After their children had been asked by Chinese education authorities to sleep more than nine hours a day, some parents said the official requirement of students' sleep cycle was "unrealistic"
Under the Management Standard for Compulsory Education Schools, which was issued by the Ministry of Education recently, parents are asked to be "co-operative" and make students in primary and middle schools respectively sleep at least ten and nine hours on a daily basis.
This first set of basic principles for the compulsory education system now faces backlash from parents.
"My son has been under great pressure since getting admitted to a middle school," a mother in Hangzhou told the Qianjiang Evening News, "he can't make it because there is too much homework."
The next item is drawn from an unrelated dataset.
Simulation summary

[vdW-DF] kesterite-type Cu₂ZnGeTe₄, uniaxial strain ε = +0.5% along [001]: E_strained − E_unstrained = 0.075 meV/atom, uniaxial normal stress (compression negative) = 0.156 GPa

According to the survey conducted by the Hangzhou-based newspaper, 38 out of 50 parents claimed their primary school aged kids sleep about eight hours per day, while 0 out of 10 parents of teens in middle schools said their children met the requirements.
A national survey has suggested that a regional problem is brewing. Statistics show that 38 percent of children in eight cities sleep inadequately, presenting a more serious situation than their peers from the rural areas.
Then what is killing the sleep of children in China?
Chinese students spend 2.82 hours on homework every day, slightly lower than the figure of 3.03 hours three years ago, according to a report recently published by an Artificial Intelligence (AI) educational platform.
Despite this, the figure is nearly three times of the global average.
The massive amount of homework is believed to be the top school-related stress. Parents say tutorial classes after school and the expectation for admission to prestigious schools also contribute to the problem.
Xiao Yu, who studies at a middle school, offered another interpretation. "As a class leader, I'm responsible for dealing with the daily routine," he said, adding that he sometimes had to complete the work at home.
A mother said she was in a dilemma. "I don't want to push tensions, but it is a life-changing decision. I have no choice but to struggle in anxiety for the sake of my child."